In recent years, the anti-pollution segment has carved itself into a much-sought-after area for product developers to explore when creating new formulas that appeal to the concerns and needs of consumers.
Opening up untapped opportunities across various beauty categories helps to extend skin care, hair care and anti-pollution education and awareness within the industry.
The anti-pollution sector and supporting claims are showing no signs of slowing down at present. Consumers are increasingly concerned about the “negative effects pollution potentially has on their health, skin and body – reflecting, even more, an opportunity for anti-pollution beauty to penetrate the market”, said Sharon Kwek, Senior Innovation and Insights Analyst, Beauty and Personal Care, Mintel.
R&D steps up a gear
Biotechnology is proving a natural fit for cosmetics companies, especially in the anti-pollution sector, as firms strive to invest further resources into R&D investment and focus on their long-term market penetration strategies.
Scientific studies that explore the benefits of anti-pollutant products have provided added information, clarity and credibility on the impact that pollution has on beauty and personal care choices.
In turn, this helps to build customer confidence and trust in big name players investing in cutting-edge formulations and marketing campaigns.

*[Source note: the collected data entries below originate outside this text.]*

- a-(ZnO)0.81(Al2O3)0.19: ML-r2SCAN meta-GGA (remark: a learned potential made the glass) εs 10.7
- monoclinic Ca2MgWO6 (calcium magnesium tungstate) (P21/c, #14), substitutional Li impurity at the Mg site, optimal growth conditions for forming the defect: ML-r2SCAN with HSE06 band edges (remark: further charges may be stable) formation energy with the Fermi level at midgap 0.23 eV
- a-(TiO2)0.78(La2O3)0.22: ML-r2SCAN+rVV10 (remark: a learned potential made the glass) formation energy E_f -3.54 eV atom⁻¹
- tetragonal Cr3Si3Ag4Au2(101) surface (P4/nmm, #129): ML-r2SCAN meta-GGA workfunction 4.40 eV
- trigonal Nb2Hf(10-10) surface (P-3m1, #164): ML-r2SCAN+rVV10 γ_surf 2.40 J m⁻²
- crystalline VN/amorphous Al2O3: ML-r2SCAN meta-GGA (remark: a learned potential made the glass; this method failed a lab check) EWF 3.96 eV
- orthorhombic Co2Si (100) on a cubic ZnGa2O4 (100) substrate: ML-r2SCAN+rVV10 (remark: this method failed a lab check) ideal work of separation (W_sep) 2.84 J m⁻²
- tetragonal GaHg2CuS4 (I-42m, #121), neutral Cu vacancy, Cu-rich conditions: ML-r2SCAN meta-GGA energy of formation 0.80 eV
- CrB/Ge (001) metal-semiconductor junction: ML-r2SCAN with HSE06 band edges (remark: this method failed a lab check) barrier height ΦBn 0.59 eV
- Fm-3m GeTe(111) on I-42d CuInTe2(110): ML-r2SCAN+rVV10 (remark: this method failed a lab check) ideal work of separation (W_sep) 0.54 J m⁻²
- tetragonal AuCoRu4Ca2 (P4/mmm, #123): ML-r2SCAN meta-GGA incompressibility 121 GPa
- Ca13Y6Te2As13 (P63/mmc): ML-HSE06 hybrid DFT predicted energy band gap 0.00 eV
- orthorhombic SnGeO4 (Cmmm, #65), substitutional Ba impurity at the Sn site: ML-DD-RSH-CAM (remark: further charges may be stable) (0/−1) defect level above the top of the valence band 1.92 eV
- PbTiO3/LaScO3 heterojunction, pseudomorphic on BaHf0.75Ge0.25O3(001): an ML model of a dielectric-dependent hybrid + spin-orbit coupling (remark: this method failed a lab check) conduction band offset of LaScO3 with respect to PbTiO3 2.76 eV
- crystalline W3Nb/amorphous Al2O3: ML-r2SCAN meta-GGA (remark: a learned potential made the glass; this method failed a lab check) EWF 4.21 eV
- film of orthorhombic SrV2O6 (001) on paraelectric BaAl2O4 (0001): ML-r2SCAN+rVV10 with HSE06 band edges valence band offset of SrV2O6 with respect to BaAl2O4 -0.35 eV
- cubic BaO (barium oxide) (F-43m, #216), (100) face, from the bulk band edges: ML-HSE06 hybrid DFT ionization potential (IP) 3.56 eV
- orthorhombic CuLaBaSe2Te (Cmcm, #63): ML-r2SCAN and r2SCAN+rVV10 ε(0) 13.8
- In0.6875Ga0.3125As0.625P0.375/Al0.0625Ga0.9375As0.625Sb0.375 on InP(001): ML-HSE06 + spin-orbit coupling (remark: this method failed a lab check) conduction band offset of Al0.0625Ga0.9375As0.625Sb0.375 with respect to In0.6875Ga0.3125As0.625P0.375 0.33 eV
- tetragonal TaAs (103)/orthorhombic CaZrO3 (010) contact: ML-r2SCAN+rVV10 with HSE06 band edges (remark: this method failed a lab check) barrier height ΦBn 2.12 eV
- triclinic Mo7NiO13 (P-1, #2): ML-r2SCAN+U predicted energy band gap 1.06 eV
- GaP/GaAs heterojunction, pseudomorphic on GaP(001): ML-HSE06 + spin-orbit coupling (remark: this method failed a lab check) conduction band offset of GaAs with respect to GaP -0.07 eV
- CaFe2In3 (Cmcm), neutral Ca vacancy, Ca-rich: ML-r2SCAN meta-GGA energy of formation 2.03 eV
- a-(SiO2)0.582(K2O)0.284(P2O5)0.135: ML-r2SCAN meta-GGA (remark: a learned potential made the glass) εs 5.80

“Teaming up with biotechnology experts may well add that credibility to products launched in the market, as it displays a manufacturer’s objective of syncing up with a body’s natural rhythm to offer consumers additional solutions,” highlighted Kwek.
Playing on emotions
As brands look for new ways to penetrate emerging areas within the anti-pollution segment, the hair care and colour cosmetics sectors open up exciting areas to explore. These can then be paired with marketing concepts that captivate the imagination and direct needs of buyers.
Emotions are increasingly becoming part of the story as they form part of the core marketing strategy for brands that are looking to appeal to consumers through “key messaging or relatable descriptions such as ‘tired skin’ and ‘quench your skin’s thirst’”, Kwek added.

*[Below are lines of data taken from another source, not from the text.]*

Compound & Space group & Case & Functional & Ionization potential [eV] \\
\hline
orthorhombic Fr$_{2}$AgCl$_{3}$(100) slab & Pnma, no. 62 & from the bulk band edges & ML-HSE & 5.70 \\
orthorhombic Sr$_{2}$NbO$_{4}$Cl(110) slab & Pbcm, no. 57 & from the bulk band edges & ML-HSE & 7.49 \\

Compound  Symmetry  Functional  Remark  Result
YGe3 (001) grown on VFeSb (110)  -  ML-r²SCAN+rVV10  this method failed a lab check  ideal work of separation 2.36 J/m²
Cmcm NiB(010) on Cmcm BaPd(010)  -  ML-r²SCAN+rVV10  this method failed a lab check  ideal work of separation 1.55 J/m²
rhombohedral TaTi2AlGa2O9  No. 146  ML-r²SCAN+U  without LO-TO splitting  highest optical phonon frequency at Γ 816 1/cm
AlNbO4 (001)/tetragonal BaTiO3 (100) interface  -  ML-r²SCAN+rVV10 with HSE06 band edges  -  E_v(AlNbO4) - E_v(BaTiO3) -0.71 eV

Output of a DFT surrogate for known or invented materials (not calculations):

With ML-DFT (r2SCAN), we obtain for Ho2Cu5Ge3 (Ibam) a reflectance (550 nm) of 45.1 %.
Calculations on SrRh3P2 (C2/m) with ML-DFT (r2SCAN) yield a reflectance (550 nm) of 52.0 %.
Calculations on Sr2MgRh4Sb3 (P-4m2) with ML-DFT (r2SCAN) yield a reflectance (550 nm) of 51.4 %.
Calculations on Cu3Bi4 (C2/m) with ML-DFT (r2SCAN) yield a reflectance (550 nm) of 74.0 %.
Calculations on Cu6Ag9Ge2BiAu9 (P4/mmm) with ML-DFT (r2SCAN) yield a reflectance (550 nm) of 68.3 %.
Calculations on Ta3Sc (Cmcm) with ML-DFT (r2SCAN) yield a reflectance (550 nm) of 50.4 %.
Calculations on Ag2GeAsSe4 (P1) with ML-DFT (r2SCAN) yield a reflectance (550 nm) of 42.0 %.
With ML-DFT (r2SCAN), we obtain for BIr2C2 (I4/mmm) a reflectance (550 nm) of 48.4 %.
With ML-DFT (r2SCAN), we obtain for Ba3Ag9In2 (Immm) a reflectance (550 nm) of 65.4 %.
With ML-DFT (r2SCAN), we obtain for Ni5BaSb (P4/mmm) a reflectance (550 nm) of 54.7 %.
Calculations on CuInNbTe2Se (Cmcm) with ML-r2SCAN+rVV10 yield a reflectance (550 nm) of 44.4 %.
Calculations on Ca5LuGe3 (Imm2) with ML-DFT (r2SCAN) yield a reflectance (550 nm) of 46.4 %.
Calculations on SrLa3Ir (Imma) with ML-DFT (r2SCAN) yield a reflectance (550 nm) of 52.7 %.
Calculations on Hf4WAl2Si (I4/mcm) with ML-DFT (r2SCAN) yield a reflectance (550 nm) of 50.3 %.
With ML-DFT (r2SCAN), we obtain for Hf2CrIr (F-43m) a reflectance (550 nm) of 52.0 %.
Calculations on MgNi2Ga3 (Cmcm) with ML-DFT (r2SCAN) yield a reflectance (550 nm) of 50.7 %.
Calculations on Pd2AgSn4 (R-3m) with ML-DFT (r2SCAN) yield a reflectance (550 nm) of 67.6 %.
Calculations on Zr3VCr4 (R-3m) with ML-DFT (r2SCAN) yield a reflectance (550 nm) of 52.6 %.
With ML-DFT (r2SCAN), we obtain for Sr3In9Sn2 (Immm) a reflectance (550 nm) of 65.6 %.
With ML-DFT (r2SCAN), we obtain for Ba2In2Cu3NiAu11 (Cmm2) a reflectance (550 nm) of 59.8 %.
Calculations on CaPdIr2 (P4/mmm) with ML-DFT (r2SCAN) yield a reflectance (550 nm) of 68.7 %.
Calculations on La3NiGa3Sn2 (P-62m) with ML-DFT (r2SCAN) yield a reflectance (550 nm) of 54.7 %.
Calculations on Sr3Mg8V4In8Ag (Cm) with ML-DFT (r2SCAN) yield a reflectance (550 nm) of 57.0 %.
With ML-DFT (r2SCAN), we obtain for CaPdAuSi2 (I-4m2) a reflectance (550 nm) of 49.1 %.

Brands are communicating the importance of adopting “a preventive approach against potential skin problems from surfacing, leveraging the concept of ‘Prevention is better than cure’” to highlight the importance of strengthening the skin’s defence barrier, Kwek concluded.
Kwek emphasises how Korean beauty brand, Laneige, is an example of one Asia-Pacific (APAC) brand positioning itself as a leading provider of pollution- protective product launches that are closely supported by its packaging claims.
Following the launch and success of its Anti-Pollution Defensor – a skin block serum that protects the skin from fine dust – Laneige then released the Anti Pollution Finishing Pact in May 2017.
The innovative powder contains green tea and saururus chinensis extracts that offer anti-pollutant benefits, along with multifunctional claims that work to even out skin tone and control sebum levels.
As anti-pollution benefits are now expanding beyond skin care ranges into hair care and colour cosmetics, products are placing overt claims on their packaging to highlight the inclusion of ingredients and functions that offer specific pollutant protection.